Well, it's my Venus return, and it happened. See, Venus loves me. Not like
you schmucks, whom she sees on the street and ducks into a doorway to avoid.
It being that the leather boots of my dreams have arrived. The proof that
I'm a girl is this: three pairs of boots abruptly rekindled my will to live.
There you go. I have a black and a white pair of heeled boots that go to
mid-calf, and also a black pair, which goes to the knee, and has bouncy
rubber souls, and faux fur, and bomber-jacket leather, so it looks like a
James Bond spy version of Russian military boots. The latter pair I wore
out last night, and I have the white ones on now. Leathery leathery yum.
Then, taken with my own beauty (in fabulous boots, a short skirt and a tight
top with all the hooks undone) Steve and I went to see his friend from
California at her booksigning. She was already at the bar across the street
when we showed up, drinking with a crowd, so we joined them ($2 wells! I
had ~three~) and it turns out that the sexy witch theme of her publication
was also the theme of the party that was forming. Especially once the loud
alcoholic left. Her husband was extremely hot, and she was born the same
year I was and has natural red hair, and it was a whole thing. Just when I
think I'm completely repulsed by open relationships and sex with strangers,
I actually meet (by accident) a couple that I like. (I rarely am interested
in men, first-impressionwise, or women, continuing-interactionwise.) Now on
the other hand, when I *do* think I'm being open-minded I meet nothing but
horny, pushy cows and ugly old men, and there is no way I'm going to be
openly poly during introductions such as these. So what I've decided is
that I'm A-list poly. I will only be poly with people who are way too good
for me! Take that, ironic universe. I'm all things to everyone and still
don't have to do anything but whatever I feel like, plus I've always wanted
to be a stuck-up elitist, and now I finally am.
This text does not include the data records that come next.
O 1.931 11.522 1.634
O 5.779 -0.014 1.66
O -0.084 1.932 1.671
O 7.679 1.904 1.662
O 1.941 3.916 1.667
O 5.794 3.853 1.701
O 9.553 3.851 1.677
O -0.005 5.769 1.678
O 3.865 5.792 1.684
O 0 9.602 1.651
O 3.843 9.604 1.657
O 5.762 7.678 1.759
Mg 1.948 1.901 2.124
Ti 5.744 1.913 2.148
Ti 9.589 1.925 2.119
Ti 1.932 5.748 2.14
Ti 9.609 5.768 2.125
Ti 1.921 9.603 2.109
Ti 5.751 9.623 2.138
Ti 5.758 5.75 2.161
O 5.714 -1.887 3.845
O 1.953 9.604 3.822
O 5.693 1.894 3.879
O -1.882 5.721 3.862
O 5.783 5.74 3.882
O 1.94 5.752 3.867
O 5.729 9.623 3.861
O 2.126 1.725 4.115
Pb 3.818 3.8 4.607
Pb -0.021 7.722 4.623
Pb 3.821 7.698 4.606
O 5.706 0.025 6.114
O 0.014 5.723 6.121
O 5.758 7.682 6.139
O 3.853 1.934 6.244
O 1.92 3.844 6.159
O 5.772 3.838 6.157
O 3.845 5.752 6.16
Ti 5.78 1.932 6.63
Ti 1.918 5.778 6.613
Ti 5.753 5.768 6.589

A periodic cell (MgO36Pb12Ti11, charge -1, net moment 1 μB), relaxed in DD-RSH-CAM:
60
Lattice="7.6846 -3.8423 4.4826 3.8423 7.6846 -4.4826 -3.8423 7.6846 4.4826" pbc="T T T"
Pb 3.867 7.716 -4.3
O 3.822 5.731 -2.81
Ti 5.757 5.775 -2.346
O 1.921 1.913 -0.651
O 1.932 5.814 -0.65
O 5.766 5.777 -0.632
O 1.939 9.602 -0.629
Pb 7.684 3.837 0.142
Pb 0.012 7.671 0.125
Pb 7.689 7.68 0.147
Pb -0.001 11.549 0.134
Pb 3.839 11.528 0.137
Pb 0.029 3.809 0.188
Pb 3.821 3.816 0.193
Pb 3.856 7.684 0.19
O 1.918 -0.092 1.641
O -0.087 1.922 1.638
O 3.935 1.917 1.644
O 1.928 3.936 1.648
O 1.942 7.694 1.621
O 1.917 11.519 1.643
O 5.79 -0.016 1.684
O 7.687 1.914 1.652
O 9.578 3.832 1.675
O 5.779 3.856 1.684
O -0.009 5.801 1.683
O 3.863 5.804 1.657
O 7.679 5.772 1.668
O 5.769 7.674 1.716
O -0.011 9.591 1.67
O 3.836 9.604 1.698
Mg 1.921 1.918 2.067
Ti 5.755 1.921 2.148
Ti 9.602 1.931 2.127
Ti 1.918 5.754 2.133
Ti 5.774 5.759 2.146
Ti 9.619 5.759 2.137
Ti 1.923 9.611 2.112
Ti 5.772 9.614 2.12
O 5.744 -1.918 3.834
O -1.924 5.732 3.827
O 1.944 5.764 3.848
O 1.943 9.596 3.816
O 5.769 9.605 3.836
O 5.759 1.936 3.865
O 5.738 5.726 3.859
O 1.902 1.898 4.093
Pb 3.822 7.695 4.619
Pb 3.86 3.861 4.659
Pb -0.029 7.719 4.672
O 5.735 3.846 6.126
O 3.844 5.733 6.124
O 5.745 0.012 6.152
O 3.846 1.921 6.173
O 1.919 3.845 6.174
O 0.01 5.733 6.158
O 5.747 7.675 6.16
Ti 5.762 1.912 6.606
Ti 1.91 5.763 6.612
Ti 5.77 5.771 6.6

That's my style anyway, staring silently at people who are totally out of
reach, which is obviously the way I like it or I'd be doing something else.
Gratification is so crude. Not-going-for-it play is my kink so respect it
and let me be over here glancing sidelong not going for it. At least it's
not porn. _That_would be _disrespectful_ to human _dignity_, or whatever.
Paranoia update: some OTO chick said "c'est magnifique" last night, right
out of the blue, like a person who reads my posts might say. Attention
sekrit societies: nobody's scared of you so give it up. Also I'm not
putting out unless you're way too good for me so work on it. You'll know by
how I don't talk to you while always seeming happy to see you, or sort of
horrified if you're really ultra hot.